In the amazing scene below. John, now the last man standing and at the end of his rope, both physically and psychologically, finally breaks down and cries out to God for help, only to get one last, bitter dose of disillusion. God is not coming to save him. God was never coming to save him. As John stares up at the gray and silent sky, he realizes the idea of God is the most heartbreaking of illusions in a life full of them. He wearily understands that if he can't save himself, no one will.
"Fuck it...I'll do it myself."
Film: 1984 (1984): O'Brien Explains Power
"Power is tearing human minds apart and putting them together again in new shapes of your own choosing. Power is not a means, it is an end."
It's a rare treat when a great book is translated into an equally great film, and that's most certainly the case with the 1984 version of George Orwell's eponymous classic which starred John Hurt as Winston and Richard Burton as the malevolent O'Brien.
The scene below is one of my favorites from the book, and also one of the most unsettling. What we get from Orwell's chillingly charismatic villain O'Brien is a philosophy of raw power. Power for its own sake is all that matters. Power and the ability to inflict pain and suffering are what turn the wheels of history. Power gets to define reality, whether 2+2 = 5, or not, or whether Oceania has always been at war with East Asia, or Eurasia, or neither.
What we saw in the first half of the novel, Winston's gradual awakening, his falling in love and the tentative discovery of his inner self; all of these are ground to dust when confronted by the logic of the totalitarian state. Winston tries feebly to fight back, but he's no match. O'Brien is diabolical evil, but he's also smarter, better informed, more articulate, and most important, he's in control of the dial used to electroshock Winston. He has all the power, so he gets to define Winston's reality. And so he does. O'Brien easily swats away Winston's feeble protestations that good somehow is destined to triumph over evil, or that some vague "Spirit of Man" will liberate the world from the totalitarian horror of Ingsoc. Impossible, O'Brien scoffs, that will never happen. And in the dystopia that Orwell has conjured, this feels like the one truth in a world built on lies.
In many ways, Orwell's dark vision is the antithesis of Chaplin's, though they both were trying to shine a light into the darkness. Chaplin's light inspires us to build a better world where all can prosper.

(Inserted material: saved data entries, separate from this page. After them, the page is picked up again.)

# ML estimates

At the ML-RPBE level, PdIrB (1 0 0) (Fm-3m) shows a RPBE adsorption energy of S of -1.6 eV.
According to ML-r2SCAN, IrPd12P12Ge7 (1 1 1) (Pm-3m) has a ΔE_ads(NH3) at the r²SCAN level of -1.0 eV.
At the ML-r2SCAN level, PtBi (10-10) (P6_3/mmc) shows a DFT-r2SCAN adsorption energy of atomic hydrogen of -0.3 eV.
At the ML-RPBE level, Co3Pd8 (10-11) (R-3) shows a RPBE adsorption energy of H of -0.3 eV.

Values estimated by a neural network for known or invented materials (not calculations):

| Formula | Space group | Functional | Elastic tensor component C11 [GPa] |
|---|---|---|---|
| Ti4NbC3N2 | C2/m | ML-r²SCAN | 560 |
| Sr6IrP2 | P-62m | ML-r²SCAN+rVV10 | 65 |
| BaSr3Ti4O12 | P4/mmm | ML-r²SCAN | 346 |
| Ca2NiBaF8 | P2/m | ML-r²SCAN | 116 |
| ScBiFe2O6 | R3 | ML-r²SCAN+U | 294 |
| Y5Ag9PtRh | I4/mmm | ML-r²SCAN | 125 |
| Ta11Nb5 | Pm | ML-r²SCAN | 268 |
| Ta3O2 | P-1 | ML-r²SCAN | 386 |
| Cs2TlErBr6 | P-3m1 | ML-r²SCAN+rVV10 | 24 |
| K2ZnCuSi3O9 | C2221 | ML-r²SCAN | 114 |
| Rb3LaSe | P21/m | ML-r²SCAN+rVV10 | 15 |
| CaSm2U6O18 | C2 | ML-r²SCAN | 279 |
| C34H30Bi2CrO12 | P-1 | ML-r²SCAN+rVV10 | 31 |
| TiRhSbO6 | P42nm | ML-r²SCAN+U | 276 |
| Sr2Ni3AlSn4 | P-4m2 | ML-r²SCAN | 125 |
| HfNiRu2B | P4/mmm | ML-r²SCAN | 469 |
| Ti4Mn2O | Fd-3m | ML-r²SCAN | 245 |
| CaY2Pd | Cmcm | ML-r²SCAN+rVV10 | 67 |
| CoRuIrPt | P4mm | ML-r²SCAN | 558 |
| Ga6FeCoP8 | R3m | ML-r²SCAN | 176 |
| Sr3V7AgSe4O18 | C2/c | ML-r²SCAN | 85 |
| Rh3Sb | P63/mmc | ML-r²SCAN | 337 |
| Cu6HfPdO8 | P21 | ML-r²SCAN | 206 |
| Y3Pd2In2 | P-31m | ML-r²SCAN | 115 |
Neural-network predictions for real and hypothetical materials (not first-principles results)

Formula  Symmetry  Theory  ρ·λ [×10⁻¹⁶ Ω m²]
Au2ZnF5  Cmcm, No. 63  ML-r2SCAN meta-GGA  43.8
# Learned estimates of DFT results (not calculations)

## SiO2–Y2O3 glass (93 mol% SiO2, 7 mol% Y2O3)
ML-r²SCAN results
remark: a learned potential made the glass
E_form: -3.01 eV per atom

## Ga0.67Al0.33O1.25N0.17 glass
ML-r²SCAN results
remark: a learned potential made the glass
E_form: -2.32 eV per atom

## amorphous Al63Si20Sc17 oxide
ML-r²SCAN results
remark: a learned potential made the glass
E_form: -3.18 eV per atom

## Ga2O3–MgO glass (56.2 mol% Ga2O3, 43.8 mol% MgO)
ML-r²SCAN results
remark: a learned potential made the glass
E_form: -2.38 eV per atom

## Al2O3–SiO2–Y2O3 glass (39.6 mol% Al2O3, 50.7 mol% SiO2, 9.7 mol% Y2O3)
ML-r²SCAN results
remark: a learned potential made the glass
E_form: -3.14 eV per atom

## amorphous Se50S50
ML-r2SCAN+D3 results
remark: a learned potential made the glass
E_form: 0.05 eV per atom

## Ge16Sb16Te56Se12 glass (at.%)
ML-r2SCAN+D3 results
remark: a learned potential made the glass
E_form: 0.00 eV per atom

## Si0.57Zn0.43O1.01N0.37 glass
ML-r²SCAN results
remark: a learned potential made the glass
E_form: -2.06 eV per atom

## amorphous Sb14As14Ge28Se44
ML-r2SCAN+D3 results
remark: a learned potential made the glass
E_form: -0.08 eV per atom

## La2O3–SiO2 glass (68.1 mol% La2O3, 31.9 mol% SiO2)
ML-r²SCAN results
remark: a learned potential made the glass
E_form: -3.47 eV per atom

## Al2O3–Y2O3–SiO2 glass (51.3 mol% Al2O3, 25.7 mol% Y2O3, 23 mol% SiO2)
ML-r²SCAN results
remark: a learned potential made the glass
E_form: -3.31 eV per atom

## amorphous Se81Sr19 oxynitride with 19% N
ML-r²SCAN results
remark: a learned potential made the glass
E_form: -1.54 eV per atom

## SiO2–Al2O3–Ta2O5 glass (64.9 mol% SiO2, 18.2 mol% Al2O3, 16.9 mol% Ta2O5)
ML-r²SCAN results
remark: a learned potential made the glass
E_form: -2.95 eV per atom

## amorphous Si54Ta37Al9 oxynitride with 17% N
ML-r²SCAN results
remark: a learned potential made the glass
E_form: -2.55 eV per atom

## amorphous Si45La30Sr25 oxide
ML-r²SCAN results
remark: a learned potential made the glass
E_form: -3.32 eV per atom

## amorphous Y55Ta37Si8 oxide
ML-r²SCAN results
remark: a learned potential made the glass
E_form: -3.36 eV per atom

Compound, Method, Remark, Work of separation [J/m²]
CdCl2 (0001) (R-3m)/MnTiO3 (10-14) (R-3) stack, ML-r²SCAN+rVV10, this method failed a lab check, 0.31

Here is that elusive "Spirit of Man" Winston was groping for. I feel uplifted when listening to Chaplin's speech. Orwell wants the same thing, but he also wants to reveal the darkness lurking in the human heart. I feel deep unease when reading Orwell's 1984, but that was the point. Why? Because variations of O'Brien's nihilism have existed before and may exist again if we let them. It's worth remembering that. Thanks, Mr. Orwell.

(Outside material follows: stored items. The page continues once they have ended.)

| Compound | Space group | Case | Theory | Remark | Result |
|---|---|---|---|---|---|
| amorphous Al51Cu49 oxide | - | - | ML-r²SCAN+rVV10 | a learned potential made the glass | energy of formation -2.36 eV/atom |
| glassy (Ta$_{2}$O$_{5}$)$_{0.44}$(PbO)$_{0.4}$(Bi$_{2}$O$_{3}$)$_{0.088}$(Al$_{2}$O$_{3}$)$_{0.072}$ | - | - | ML-r²SCAN+rVV10 | a learned potential made the glass | mass density ρ$_{m}$ 7.71 g/cc |
| tetragonal MgF$_{2}$(110)/tetragonal AlInAs$_{2}$(001) [zincblende (100)] heterostructure | - | - | ML-r²SCAN+rVV10 with HSE06 band edges | - | hole barrier from MgF$_{2}$ into AlInAs$_{2}$ -6.75 eV |
| Hf$_{2}$CoN | No. 87 | - | ML-DFT-r2SCAN | - | modulus of elasticity in shear 101 GPa |
| Se | R-3m | dilute Zr solute | ML-r²SCAN+rVV10 | - | solution energy E$_{sol}$ (elemental solute reference) -3.20 eV |
| orthorhombic Ag$_{3}$Sn(001)/tetragonal AlGaAs$_{2}$(001) [zincblende (100)] stack | - | - | ML-r²SCAN+rVV10 with HSE06 band edges | this method failed a lab check | φ$_{Bn}$ 1.14 eV |
| In0.875Ga0.125As/In0.75Al0.25As on GaAs(001) | - | - | ML-HSE06 + spin-orbit coupling | this method failed a lab check | electron barrier from In$_{0.875}$Ga$_{0.125}$As into In$_{0.75}$Al$_{0.25}$As 0.36 eV |
| Sr$_{4}$Sb$_{2}$BrCl | No. 10 | - | ML-r²SCAN+rVV10 | - | electron effective mass 0.40 m_e |
| LaGeTi(061) slab | No. 63 | - | ML-DFT-r2SCAN | - | specific surface energy 1.12 J/m^2 |
| ZnIn$_{3}$SnSbP$_{4}$ | No. 1 | at 300 K | ML-r²SCAN+rVV10 | - | lattice contribution to thermal conductivity in the isotopically pure limit 15.6 W/m-K |
| junction between NaTaO$_{3}$ and NaNb$_{x}$Sb$_{1-x}$O$_{3}$ (x = 0.75) (substrate: Ba$_{0.5}$Sr$_{0.5}$TiO$_{3}$(001)) | - | - | an ML model of a dielectric-dependent hybrid + spin-orbit coupling | this method failed a lab check | electron barrier from NaTaO$_{3}$ into NaNb$_{0.75}$Sb$_{0.25}$O$_{3}$ -0.64 eV |
| MgCd$_{2}$Te$_{2}$S | No. 44 | Te/Cd site exchange, charge: 0 | ML-r²SCAN+rVV10 | - | E$_{f}$ (close antisite pair) 3.76 eV |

LaPS4 (#2), 300 K
functional: ML-r2SCAN+rVV10
lattice heat diffusivity: 1.2 mm²/s

MgAl3AsP4 (#96), 300 K
functional: ML-r2SCAN
lattice heat diffusivity: 6 mm²/s

Cs2NaNiF6 (#12), 300 K
functional: ML-r2SCAN+U
lattice heat diffusivity: 0.6 mm²/s

V2Te9 (#15), 300 K
functional: ML-r2SCAN+rVV10
lattice heat diffusivity: 0.7 mm²/s

B2S (#4), 300 K
functional: ML-r2SCAN+rVV10
lattice heat diffusivity: 36 mm²/s

MgIrNbO6 (#102), 300 K
functional: ML-r2SCAN
lattice heat diffusivity: 2.6 mm²/s

Ca2Sn3O8 (#186), 300 K
functional: ML-r2SCAN
lattice heat diffusivity: 3.0 mm²/s

ZnGaIO6 (#150), 300 K
functional: ML-r2SCAN+rVV10
lattice heat diffusivity: 1.9 mm²/s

compound, functional, E_c − E_F at the interface [eV]
Pt (111) coating on YTaO₄ (1̄11), ML-r2SCAN+rVV10 with HSE06 band edges, 2.7
Cd (0001) coating on Ca-terminated CaSnO₃ (010), ML-r2SCAN+rVV10 with HSE06 band edges, 0.7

"If you want a vision of the future, Winston, imagine a boot stamping on a human face forever."
Film: Meatballs (1979): Trip's Epic Motivational Speech
"It just doesn't matter! It just doesn't matter! It just doesn't matter!"
I'll finish with a more light-hearted video, but one also with an important philosophical message. I grew up in the 80s going to summer camps, and Meatballs was one of my favorites in that era's summer camp genre. Murray's over-the-top "it just doesn't matter" speech is one of my first memories of laughing so hard I nearly pissed myself. Meatballs is just a fun movie with many happy memories associated with it.
The message here is to not take things too seriously and never forget to laugh as much as you can because "it just doesn't matter...it just doesn't matter."
And have fun, always have fun, just like Bill Murray clearly was in this scene.
Enjoy, and as always, thanks for reading.